Zack Hutchins
Director of Communications

For Release — Monday, May 5, 2003


ALBANY—Amid growing evidence that students who learn from and with computers do better in math, writing, and other areas of learning, New York State should consider a long-range plan to assign individual students their own computers, a new report from The Public Policy Institute of New York State concludes.

But the report warns that New York, despite having high per-pupil spending, lags behind other states in student access to connected computers, especially in high-poverty schools, and also appears to trail in teacher preparation for the use of technology. Current fiscal challenges may make an immediate investment impossible, but the state should start planning now for this inevitable classroom revolution, the report says.

The report, A Laptop for Every Student?, was released today by The Public Policy Institute, The Business Council's research affiliate.

Computers in classrooms "don't make everything perfect or solve all problems, just as they don't in the working world," the report says. But the basic principle-"every student getting individual access to a computer for research and work, whenever he or she needs it-is going to become the norm in American education over the next decade or so."

In New York State, "the education system is moving in this direction more slowly than most," the report warns. "Despite school spending that is at the top in the nation, New York lags well behind the national average-and behind most competing states-in making connected computing in any form (let alone individually assigned computers) available to its students."

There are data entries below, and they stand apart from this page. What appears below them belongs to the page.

* trigonal Sn5Ge15Te13 (space group P-3m1, no. 164), (01-11) facet: ML-r2SCAN+rVV10 work function 4.5 eV
* cubic AlCo2Sn (space group Fm-3m, no. 225), (1 1 0) facet: ML-r2SCAN work function 4.6 eV
* LaAu3C3 (space group P2/m), (10-1) surface: ML-r2SCAN work function 4.0 eV
* tetragonal Hf4GaSi (space group P4/mcc, no. 124), (1 1 1) facet: ML-r2SCAN work function 3.8 eV
* rhombohedral Cd2In2S (space group R-3m, no. 166), (01-12) facet: ML-r2SCAN+rVV10 work function 4.0 eV
* orthorhombic Ni4Sb (space group Cmmm, no. 65), (0 1 0) facet: ML-r2SCAN work function 4.5 eV
* ZrTi3In3 (space group P63/m), (10-14) surface: ML-r2SCAN work function 4.1 eV
* trigonal Zn3MoGa2 (space group P-3m1, no. 164), (0001) facet: ML-r2SCAN work function 4.3 eV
Machine-learning estimates for materials that may not exist (not first-principles results).

- Re(0001)/1L PtSe₂ junction: ML-r2SCAN+rVV10 Wad (unrelaxed) 1.7 J m⁻²
- strontium cyanamide (I-42d, #122), N vacancy: ML-r2SCAN with HSE06 band edges (remark: further charges may be stable) (0/−) thermodynamic transition level above the valence band edge 4.3 eV
- PbSnC₄N₂H₁₆I₆ (P1, #1): ML-HSE06 optical dielectric constant 4.3
- hafnium diarsenide (P31m, #157): ML-r²SCAN intrinsic resistivity at 300 K 53 μΩ-cm
- AlBMnO₅ (P2₁/c, #14), V(O) migration, ion charge: -2, path: the easiest: ML-HSE06 on a learned potential's paths migration barrier 1.5 eV
- amorphous Ga₂₀Sb₂₆S₅₄: ML-r2SCAN+D3 (remark: a learned potential made the glass) ΔEf -0.4 eV/atom
- CaF₈Mg₂V (Cm, #8): ML-r2SCAN+U incompressibility 86 GPa
- O₁₂Ra₃Ti₄Zn (Im-3m, #229): ML-HSE06 optical dielectric constant 5.5
- Ni(111)/CaWO₄(112): ML-r2SCAN+rVV10 with HSE06 band edges electron barrier height 1.4 eV
- Ca7Zn9Fe7O26 (P3221), (10-10) surface: ML-r2SCAN+rVV10 surface energy per unit area 1.2 J m⁻²
- Ga₃Mg₁₀Sc₃ (Pnma, #62): ML-r²SCAN G-modulus 30 GPa
- amorphous Si56P29Zn15 oxynitride with 51% N: ML-r2SCAN with HSE06's shift (remark: a learned potential made the glass; this method failed a lab check) estimated optical band gap (Tauc) 4.7 eV
- Mn₂Na₂S₆Ti (C2/m, #12): ML-r²SCAN εs 25
- Mn₅Ni₅Zn₂ (P6₃/mmc, #194): ML-r²SCAN estimated energy band gap 0.0 eV
- orthorhombic YSi(010) contact to orthorhombic SrSnO₃(010): ML-r2SCAN+rVV10 with HSE06 band edges (remark: this method failed a lab check) electron barrier height -0.2 eV
- Ru3Ir (Pmmn), (101) surface: ML-r²SCAN surface energy per unit area 3.3 J m⁻²
- CaSnO₃/SrSn₀.₇₅Zr₀.₂₅O₃ heterojunction on PrScO₃(001): an ML model of a dielectric-dependent hybrid with spin–orbit coupling (remark: this method failed a lab check) hole barrier from the first layer into the second layer -0.1 eV
- O₅Ru₂Zr (Pnma, #62): ML-r2SCAN+rVV10 orientation-averaged linear expansion coefficient α(300 K) 6 ppm/°C
- Ni₅₉Ti₁₉La₁₇Nb₅ glass: ML-r²SCAN (remark: a learned potential made the glass) energy of formation -0.2 eV/atom
- Ga₄Sc₃Zn₄ (0 1 1) surface (Immm, #71): ML-r²SCAN electron work function 4.1 eV
- Zn2Mn2O5 (Cmmm): ML-r2SCAN+U E_f -1.8 eV/atom
- Fe₁₄GeMn (Cmmm, #65): ML-r²SCAN intrinsic resistivity at 300 K 26 μΩ-cm
- Mn₃N₃Ti (1 1 1) surface (Pm-3m, #221): ML-RPBE nitrogen adsorption energy calculated with the RPBE functional -0.3 eV
- InN₇P₄ (Pmn2₁, #31): ML-r2SCAN, quasi-harmonic to first order average linear CTE at 300 K (r2SCAN) 5 ppm/°C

New York ranks first in per-pupil school spending, 55 percent above the national average. But the state ranks only 41st in the ratio of students per Internet-connected computers. New York has an even larger gap between the computing resources available to students in high poverty schools and those available in other schools.

"High-poverty schools in New York report having only one Internet-connected computer for every 15.1 students—compared to a statewide average of one to 8.1 for all schools," the report says.

The report emphasizes that teacher training and curriculum development are necessary precursors to greater use of technology.

The report examined the experience of students in the Michael J. Petrides Magnet School on Staten Island, all of whom received individual Apple laptops.

When computers were first used in classrooms, the focus was on learning about computers. But the real promise is in learning with computers, the report says. At this stage, "computers provide a powerful kind of window on the world, through which students can explore and experiment, with a certain amount of independence-and motivated as much by their own interests, as by directions from a teacher." Access to the Internet and to tools embedded in the computer, such as encyclopedias, make this possible, the report notes.

The academic results of computer-enhanced learning are impressive, the report adds. For example, IBM launched a $70 million program in 1994 to test the scholastic impact of computers in the classrooms. After program grants were given to schools in six states and in other countries, there were"significant performance gains for students in grades 7 though 11," the report says.

A similar program in West Virginia found that computer instruction was more cost-effective in improving student achievement than reducing class size, increasing instructional time, or tutoring across age groups.

Even facing a daunting fiscal challenge, New York's government officials can still begin working on the issue, the report says.

"Businesses find that in hard times, it's wise to prune expenditures that are less than productive, while also planning for wise investment of the resources that will become available once times are better. The same principles can be applied to technology planning for the schools," the report says.

And New York schools can't make the excuse that the money isn't there, the report contends, citing the fact that South Dakota-a state that spends 16 percent less than the national average per pupil-is ranked first in computer access.